The Cambridge School Committee has decided not to assign police patrols to Cambridge High and Latin School when students return to classes Monday.
Cambridge schools are closed this week for the mid-winter vacation.
At a press conference in the Hotel Commander Monday afternoon, school committee members announced that police will be called in only in the case of an emergency. They defined an emergency as a situation in which a group of students refuses to disband at the faculty's request.
The Committee also announced, however, that the school will distribute identification badges to students and faculty and will station teaching aides at all entrances to check identification.
Cambridge Mayor Albert E. Vellucci, chairman of the School Committee, said Monday that this move was designed to "weed out the strangers from the school."

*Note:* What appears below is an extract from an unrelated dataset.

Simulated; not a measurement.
{"formula": "MgHf3Zr2N6", "space_group": "C2/m", "property": "plasma frequency and Fermi velocity", "method": {"name": "r²SCAN", "program": "The DFT code and BoltzTraP2 26.3.1", "known_error": "In our tests on 28 metals, its plasma frequencies missed the measured ones by 13% in the median and were mostly too high, most of all in the magnets Fe and FeSn, at 1.7 and 2.6 times the measured."}, "notes": ["BoltzTraP2 interpolated the bands from 9182 irreducible k-points. The sums over the Fermi surface are at 300 K, without spin–orbit coupling. The plasma frequency is Drude's, unscreened. All electrons are taken to have one mean free path λ, which isn't calculated. Correlations that make electrons heavier are left out."], "values": {"plasma_frequency_eV": 4.23, "rms_fermi_velocity_1e5_m_per_s": 6.59, "resistivity_times_mean_free_path_1e-16_ohm_m2": 19.3, "lowest_plasma_frequency_eV": 3.33, "highest_plasma_frequency_eV": 5.09, "resistivity_times_mean_free_path_along_best_axis_1e-16_ohm_m2": 14.1, "resistivity_times_mean_free_path_along_worst_axis_1e-16_ohm_m2": 28.6}, "structure": {"cell": {"a": 13.975, "b": 3.199, "c": 6.403, "beta": 103.23}, "sites": [["Mg", "2a", 0, 0, 0], ["Hf", "2c", 0, 0, 0.5], ["Hf", "4i", 0.3361, 0, 0.167], ["Zr", "4i", 0.3317, 0, 0.6623], ["N", "4i", 0.1616, 0, 0.5916], ["N", "4i", 0.1664, 0, 0.0762], ["N", "4i", 0.499, 0, 0.2519]], "relaxed_in": "r²SCAN", "starting_structure": "a calculated one from the Alexandria database"}, "ground_state": {"method": "r²SCAN", "program": "dft", "energy_above_hull_meV_per_atom": 28, "magnetic_order": "none"}, "notes_on_the_results": {"notes": ["The plasma frequency is 5.09 eV along b, 4.09 at 20° from [10−1] and 3.33 at 21° from [101], with a root mean square of 4.23. On their own k-mesh, these sums have 0.18 states per eV and atom at the Fermi level.", "The resistivity times λ is 14.1 × 10⁻¹⁶ Ω m² along b, 20.2 at 16° from [10−1] and 28.6 at 26° from [101], with a harmonic mean of 19.3."]}, "run_times": {"this_property": ["r²SCAN single point with band energies, 15 runs (12 atoms, 288 k-points): from 13 s (bands at 168 k-points) to 44 s (bands at 1,531 k-points) on 16 vCPUs (AMD EPYC), summing to 6.3 min.", "BoltzTraP2, band interpolation and Boltzmann transport, 3 runs (12 atoms, 5 bands): from 5 s (168 irreducible k-points) to 12 s (1,132 irreducible k-points) on 4 vCPUs (AMD EPYC), summing to 23 s.", "BoltzTraP2, band interpolation and Boltzmann transport, 2 runs (12 atoms, 5 bands): 60 s (3,172 irreducible k-points) and 3.6 min (9,182 irreducible k-points) on 32 vCPUs (AMD EPYC).", "Together these used 4.2 vCPU-hours."]}}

The proposals were drafted by the school's headmaster, Raymond G. D'Arcy '26 and the Acting Superintendent of Cambridge schools, Frank J. Frisoli. It is D'Arcy's contention that Boston high-school students were at least partially responsible for a confrontation between blacks and whites at the school last Friday, according to Albert H. Giroux, public information director for the school.
D'Arcy thought that students from Boston had circulated in and out of the school, and added to the tension generated by the attack of two Puerto Rican students by bands of black students earlier in the week.
The confrontation Friday added weight to the growing notion among Cambridge residents that measures must be taken to make the city's schools safer.
Some members of the community and at least one member of the school committee, Lorraine A. Butler, were "definitely for putting police into the school."
Donald A. Fantini, a member of the school committee, called in 30 members of the Cambridge Tactical Police Force to help dismiss school. By the time the Force arrived, however, nearly all stu-dents had left the school area.
The Force marched a small group of white students to an MBTA bus, twice breaking formation to move back a small crowd of taunting black students, but did nothing else.
"Tension between blacks and whites has been simmering for a long time. I think the turbulence in the Boston schools provided a spark to break that tension," said Giroux.
A shouting match between blacks and whites took place last spring at Cambridge Latin, and nearly 100 black students confronted Frisoli in his office last fall after he refused to comply with a list of their demands.